Having a state fund is pointless if a) 6 clubs with much much much higher revenues have decided to implement a revenue-based regulatory system; and b) every time you bid for a player within the PSR rules, one of those 6 clubs hijack the move and offer much higher wages.
But yeah, keep pushing that completely irrelevant talking point!’
‘(Sunderland fan) Tonali will go for 90m probably I think, he’s not a 100m player. Not unique enough.’
‘I don’t think Spurs planned to be bad last season either.
They had ambition last season as well – don’t get relegated – and it worked, just!
‘The Big 6 are removing Newcastle’s incentive to sell players to them by blocking their attempts to buy new players.
If we have to press on with the same squad, so be it.
Last season’s cup performances were fine and there were many, many league games that were tight and may well have gone the other way without Euro-fatigue or if our strikers had had a proper pre-season.’
‘(Sunderland fan) The most important players in the team will leave now and next summer, that is obvious now if Tonali wants out even.’
‘To be fair, I haven’t even heard that Tonali has said he “wants to leave” Newcastle.
All I’ve heard is reports that he is allegedly open to moving to spurs….anyone can make those comments up whether it’s actually been said or not!’
‘Well Tonali had clearly already spoken to Spurs and decided to go there or they wouldn’t have bidded.’
‘”Clearly?”
Newcastle bid all the time for players. Sometimes they’ve spoken to them in advance, sometimes they haven’t, sometimes the players have agreed terms and expressed a willingness to sign.
It means absolutely nothing.’
‘What’s wrong is trying to work within the financial restraints, imposed by the Premier League.
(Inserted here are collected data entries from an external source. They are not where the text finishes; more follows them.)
First-principles data

orthorhombic LaAu3Bi in Cmcm, no. 63
functional: r2SCAN
L* value: 81
CIE a*: -1
yellowness (b*): 7
C* value in CIELAB color space: 7

monoclinic CsMnF4·2H2O in C2/c, no. 15
functional: r²SCAN+U
⟨μ_spin(Mn)⟩ including induced moments: 4 Bohr magnetons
Ba2CuScO4 [#123], (1 0 0) surface plane by r2SCAN+U+rVV10 => specific surface energy 1.12 J m⁻²
La2In3Sn3 [Pmmm], (111) surface by DFT-r2SCAN => specific surface energy 0.70 J m⁻²
Ti5CuSb3 [#193], (10-10) surface plane by DFT-r2SCAN => specific surface energy 1.24 J m⁻²
Sc3SiN2 [P63/mmc], (20-21) surface by DFT-PBEsol => specific surface energy 1.60 J m⁻²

First-principles data

1. Sc4Te4Se (space group C2/m), (110) surface, 15.1 Å film: SG4 work function 3.6 eV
{"compound": "TiTaNbCo₉", "space_group": "Amm2, #38", "method": "r²SCAN", "remark": "doubtful: the average over energy may be far from the value at the Fermi level itself, and can even change the other way", "DOS near EF (about ±0.4 eV) [states/eV per atom]": 0.727}
{"compound": "HfVN₂", "space_group": "P4/mmm, #123", "system": "nonmagnetic calculation", "method": "GGA-PBEsol", "DOS near EF (about ±0.4 eV) [states/eV per atom]": 0.722, "energy relative to the solution obtained from ferromagnetic initial spins [meV per V atom]": 12.51}
{"compound": "Cu₂CdSnO₄", "space_group": "P312, #149", "system": "+2% (10-10) biaxial strain", "method": "DFT-LDA", "DOS near EF (about ±0.4 eV) [states/eV per atom]": 0.193}
{"compound": "La₂MgIn₉", "space_group": "P-3m1, #164", "system": "+1.5% (0001) biaxial strain", "method": "GGA-PBE", "DOS near EF (about ±0.4 eV) [states/eV per atom]": 0.545, "total energy per atom referenced to zero strain [meV atom⁻¹]": 3.885, "mean in-plane normal stress in the tension-positive convention [GPa]": 1.405}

First-principles data

W2SSe3 [No. 187], P-6m2 configuration, 15% heteroatomic pairs by HSE06@PBE -> theoretical band gap Eg 1.14 eV
Li2CaSi [No. 123], P4/mmm configuration, 67% heteroatomic pairs by PBE -> theoretical band gap Eg 0.00 eV
Hg2As3I [No. 15] by HSE06@PBE -> theoretical band gap Eg 1.19 eV
BaSrTiSnO6 [Pmmm] by RPBE -> theoretical band gap Eg 2.46 eV
WMoS4 [P-6m2] by HSE06@PBE -> theoretical band gap Eg 1.28 eV; vs measured: WMoS4 (alloy, P63/mmc): band gap = 1.4 eV (photoluminescence at ambient conditions)
In2SeS [No. 164], biaxial ε∥ = -4.5%, (0001) plane by HSE06 -> theoretical band gap Eg 2.01 eV
Mg3S2Se [P-3m1], -2% biaxial strain in the (11-20) plane by HSE06@PBE -> theoretical band gap Eg 2.93 eV
InGaS2 [P-6m2] by PBE+D3(BJ) -> theoretical band gap Eg 1.04 eV
rock salt SnSe [No. 225], lattice fixed to that of PbSe by HSE06 (remark: doubtful: the step to a band edge, which was taken from another method's bands, may not hold here) -> theoretical band gap Eg 0.00 eV; vs measured: unstrained SnSe (orthorhombic distorted rock salt): band gap = 0.9 eV (300 K, indirect)
BiMnO3 [No. 160] by rev-vdW-DF2 -> theoretical band gap Eg 0.00 eV; vs measured: BiMnO3 (monoclinic distorted perovskite, C2/c): band gap = 0.9 eV (powder, soft X-ray emission and absorption)
Si3Ge5 [No. 6], +2% biaxial strain parallel to (010), zero out-of-plane strain by PBEsol (remark: doubtful: the gap is so narrow that the bands may be crossed or inverted) -> theoretical band gap Eg 0.03 eV
CdSn3O4 [No. 99] by HSE06@PBE -> theoretical band gap Eg 0.94 eV
In7NP3As3 [No. 44] by RPBE (remark: doubtful: so small a gap may close between the k-points) -> theoretical band gap Eg 0.03 eV
PtCu [I41/amd] by PBEsol -> theoretical band gap Eg 0.00 eV
cubic BP, biaxial ε∥ = +1.6%, (001) plane by PBE0@PBE -> theoretical band gap Eg 2.30 eV; vs measured: unstrained BP (F-43m): band gap = 2.0 eV (300 K)
InGaO3 [No. 155], biaxial ε∥ = -1.2%, (0001) plane by HSE06@PBE -> theoretical band gap Eg 3.00 eV; vs measured: unstrained InGaO3 (β-Ga2O3 type, C2/m): band gap = 3.3 eV (approximate)
K4ZnP2 [No. 166], biaxial ε∥ = +4.5%, (0001) plane by r2SCAN -> theoretical band gap Eg 1.21 eV
Ru4PdNi3Si4 [No. 6], under uniaxial strain of +0.5% in the [010] direction by r2SCAN -> theoretical band gap Eg 0.00 eV
TaNbCo4 [No. 216], under uniaxial strain of -1% in the [001] direction by PBEsol -> theoretical band gap Eg 0.00 eV
W4Mo [I4/m] by LDA -> theoretical band gap Eg 0.00 eV
SnGeSe2 [No. 26], under uniaxial strain of -1% in the [100] direction by HSE06@PBE -> theoretical band gap Eg 0.97 eV
CaCo2Zn9 [No. 191], -3.6% biaxial strain parallel to (0001), zero out-of-plane strain by PBEsol -> theoretical band gap Eg 0.00 eV
K6IrCrF12 [No. 166] by PBE -> theoretical band gap Eg 2.29 eV
anatase TiO2, shear strain of +3% between the [110] and [001] directions by mBJ -> theoretical band gap Eg 3.20 eV; vs measured: unstrained TiO2 (anatase, I41/amd): band gap = 3.2 eV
Calculations on the reaction Hf-O + H2O → Hf-OH + H-O of one molecule with one Hf-O bond in a-HfSiO4 (scission of one typical 1.98 Å bond, first shell of attacked Hf: 6 O, of departing O: 1 Si + 1 Hf, O-centered angle involving this bond 134°) with transition-state theory on r2SCAN+rVV10 (remark: not checked against measurements; a learned potential made the glass; other bonds change too; may be several orders of magnitude too high; the search is unsure in glasses with a metal; the attacked bond doesn't fully break; no tunnelling or back reaction) yield a common logarithm of the rate per bond in s⁻¹ at sorption equilibrium with 1 bar of gas at 25 °C of -15.4.
Calculations on the reaction Si-O + H2O → Si-OH + H-O of one molecule with one Si-O bond in amorphous La2Si2O7 (at one 1.64 Å bond picked as typical, with the attacked Si bonded to 4 O, and the leaving O to 1 Si and 2 La at angles of 95° and 118° to the bond) with transition-state theory on r2SCAN+rVV10 (remark: not checked against measurements; a learned potential made the glass; other bonds change too; the search is unsure in glasses with a metal; the highest of 3 saddles; rough, as the saddle's unstable mode wasn't resolved; a higher saddle may lie on the way; no tunnelling or back reaction) yield a common logarithm of the rate per bond in s⁻¹ at sorption equilibrium with 1 bar of gas at 400 °C of -4.3 and a common logarithm of the rate per bond in s⁻¹ at sorption equilibrium with 1 bar of gas at 900 °C of -0.3.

They were under the guise of ensuring clubs were safe from reckless spending, but they’re more specifically designed to hamper clubs with rich owners (so no chance of going into administration) from spending freely. Big 6 don’t fancy a challenge’
‘Spurs have been well within FFP for years and could still spend a ton of money without breaching rules, hundreds of millions even. They are clearly going for it this summer and I think this is one of many that’s going to happen, especially when they start to sell on the deadwood like Romero etc’
‘Spurs are “clearly going for it”, what are Spurs clearly going for? Having less than three Managers in one season, or finishing next season in the heady heights of mid table obscurity? Help me out here.’
‘I’ve been reading some of the comments, and what I really don’t understand is why Newcastle fans hate Spurs so much. As a Spurs fan, I couldn’t give a monkeys about a club 300 miles up the road. And as for selling their best players to Spurs… they’ve been doing it for decades. Waddle, Gazza, Ginola, Les Ferdinand – and the list goes on.’
‘Oh and thanks for the cash from Sissoko too. By the way spurs have a current gross financial dept of approx £851 million.’
‘I can’t see anywhere that anyone has said they hate spurs. In fact spurs are probably the london team the majority of fans from Newcastle don’t mind. The bars in Newcastle were all shouting for spurs season last in your Europa League final. Poor comment.’
‘If Tonali is valued at more than £80m, Anderson at over £120m and an untested 19 year old Ivorian at over £120m then this is going to be a very painful window for everyone. It is getting ridiculous.’
‘Newcastle fans are basically angry that they can’t financially dope their way to success.
Top clubs can spend big money because they’ve sustained success in some manner for decades, Newcastle are not in that category and PSR is there so that an oil state (for example) doesn’t come in and destroy the league. City/Etihad are about to learn this the hard way.’
‘Given that Tonali is contracted to Newcastle until 2030, if Spurs want to buy him then they will need to dig deeper and pay the £100M asking price. This will be a good test if the Spurs Board have turned over a new leaf and will pursue a player whatever it takes. Sadly that was clearly not the case in previous seasons.’